If I simplify it then problem is next:

#this is good!
julia> CSV.readsplitline(IOBuffer("104652,\"Thanks  \\ \",a"))
3-element Array{CSV.RawField,1}:
 CSV.RawField("104652", false)    
 CSV.RawField("Thanks  \\ ", true)
 CSV.RawField("a", false) 

#this is suspicios (I think that it is wrong if we like to interpret python's output)
julia> CSV.readsplitline(IOBuffer("104652,Thanks  \\,a"))
2-element Array{CSV.RawField,1}:
 CSV.RawField("104652", false)      
 CSV.RawField("Thanks  \\,a", false)

# this one end with error
julia> CSV.readsplitline(IOBuffer("104652,\"Thanks  \\\",a"))
ERROR: CSV.CSVError("EOF while trying to read the closing quote")
Stacktrace:
 [1] readsplitline!(::Array{CSV.RawField,1}, ::Base.AbstractIOBuffer{Array{UInt8,1}}, ::UInt8, ::UInt8, ::UInt8, ::Base.AbstractIOBuffer{Array{UInt8,1}}) at /home/palo/.julia/v0.6/CSV/src/io.jl:114
 [2] readsplitline(::Base.AbstractIOBuffer{Array{UInt8,1}}) at /home/palo/.julia/v0.6/CSV/src/io.jl:124

So it seems that escaping hack escape_double_quote is not enough. We have to escape backspace before quote as well.

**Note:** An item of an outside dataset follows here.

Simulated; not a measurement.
{"formula": "YHfGa6", "space_group": "P4/mmm", "property": "orbital make-up of the electronic states", "method": {"name": "r²SCAN, with Löwdin's projections of the states", "program": "our DFT code", "known_error": "In our tests on 61 crystals, our DFT code and VASP agreed within 0.05 eV on a centre and 1 point on a share nine times in ten, but another choice of orbitals often changes a share by 10 to 60% of itself, and typically moves a centre by 0.1 eV, or by 0.3 for an early metal's d and 0.7 for a metal's p."}, "notes": ["Our DFT code projects the states on free atoms' orbitals, made orthogonal by Löwdin's method, and our own script averages over energy, so counts and shares are approximate.", "A shell's centre is the mean energy of the middle 80% of its filled states, over all its element's atoms, and its marks are the means around their 10% and 90% points. Its count includes its share of the bonds, so a formally empty shell has one too.", "Energies are from the Fermi level, and states are counted down to −17 eV. A shell may have gaps between its marks, so its centre is a mean and needn't be a level. Weight in a distant band can pull a mark far out, and the centre too.", "Densities of states are of both spins, and are converged to about 5%, except beside narrow peaks and in dips. Those at the Fermi level are averaged over about 0.1 eV, so beside a steep edge they take in its tail.", "The rest of the states lies in shells that aren't named, such as most elements' outer s, or in no orbital, as between the atoms. Most metals' empty p shells aren't projected on, so their neighbours' counts and shares take in part of that weight.", "The d shell of Y is wide enough to take in part of the neighbours' states, so its weight in the filled states and at the Fermi level can be too high.", "These states are calculated without spin–orbit coupling, which would split Hf 5d."], "structure": {"cell": {"a": 4.154, "c": 8.299}, "sites": [["Y", "1a", 0, 0, 0], ["Hf", "1b", 0, 0, 0.5], ["Ga", "1c", 0.5, 0.5, 0], ["Ga", "1d", 0.5, 0.5, 0.5], ["Ga", "4i", 0, 0.5, 0.2592]], "relaxed_in": "r²SCAN", "starting_structure": "a calculated one from the Alexandria database"}, "values": {"filled_shells": {"Y 4d": {"electrons_per_atom": 2.5, "centre_eV": -2.96, "lower_mark_eV": -7.1, "upper_mark_eV": -0.7}, "Hf 5d": {"electrons_per_atom": 3.3, "centre_eV": -2.97, "lower_mark_eV": -7.0, "upper_mark_eV": -0.7}, "Ga 4s": {"electrons_per_atom": 1.1, "centre_eV": -6.47, "lower_mark_eV": -10.0, "upper_mark_eV": -2.0}, "Ga 4p": {"electrons_per_atom": 2.0, "centre_eV": -3.87, "lower_mark_eV": -8.7, "upper_mark_eV": -1.0}}, "states_at_the_fermi_level_per_eV_per_atom": 0.26, "mean_states_per_eV_per_atom_in_ranges_from_the_fermi_level": {"−1.5 to 0 eV": 0.32, "−0.3 to 0 eV": 0.27, "0 to 0.3 eV": 0.35, "0 to 1.5 eV": 0.4}, "shares_at_the_fermi_level_percent": {"Ga 4p": 46, "Hf 5d": 18, "Ga 4s": 18, "Y 4d": 14, "the rest": 4}, "states_at_the_fermi_level_per_eV_per_atom_of_its_element": {"Y 4d": 0.29, "Hf 5d": 0.38, "Ga 4s": 0.062, "Ga 4p": 0.16}}, "ground_state": {"method": "r²SCAN", "program": "our DFT code", "energy_above_hull_meV_per_atom": 41, "magnetic_order": "none"}, "notes_on_the_results": {"notes": ["Within 1.5 eV of the Fermi level the density of states, per eV and atom and averaged over about 0.1 eV, is highest (0.48) at the upper end of that range. Within 1.5 eV of the Fermi level it is lowest (0.23) at −0.05 eV."]}, "run_times": {"this_property": ["Our DFT code, r²SCAN single point with density of states (8 atoms, 405 k-points, 2,048-point k-mesh for the density of states): 14 s on 16 vCPUs (AMD EPYC)."]}}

Next worked without error (I read and split all rows):

julia> escape_double_quote(s::String) = replace(s, "\"\"", "\\\"");

julia> escape_back_quote(s::String) = replace(s, "\\\"", "\\\\\"");

julia> esca(s::String) = escape_double_quote(escape_back_quote(s));

julia> f = open("output_bitcointalk_unicode.csv?dl=0");

julia> i=0;it="";spl=[];for i in 1:2_000_000 it=readline(f); spl=CSV.readsplitline(IOBuffer(esca(it))); eof(f) && break; end

julia> i
1063934

Warning! I am not sure that you will get good data using this escaping hack!

1 Like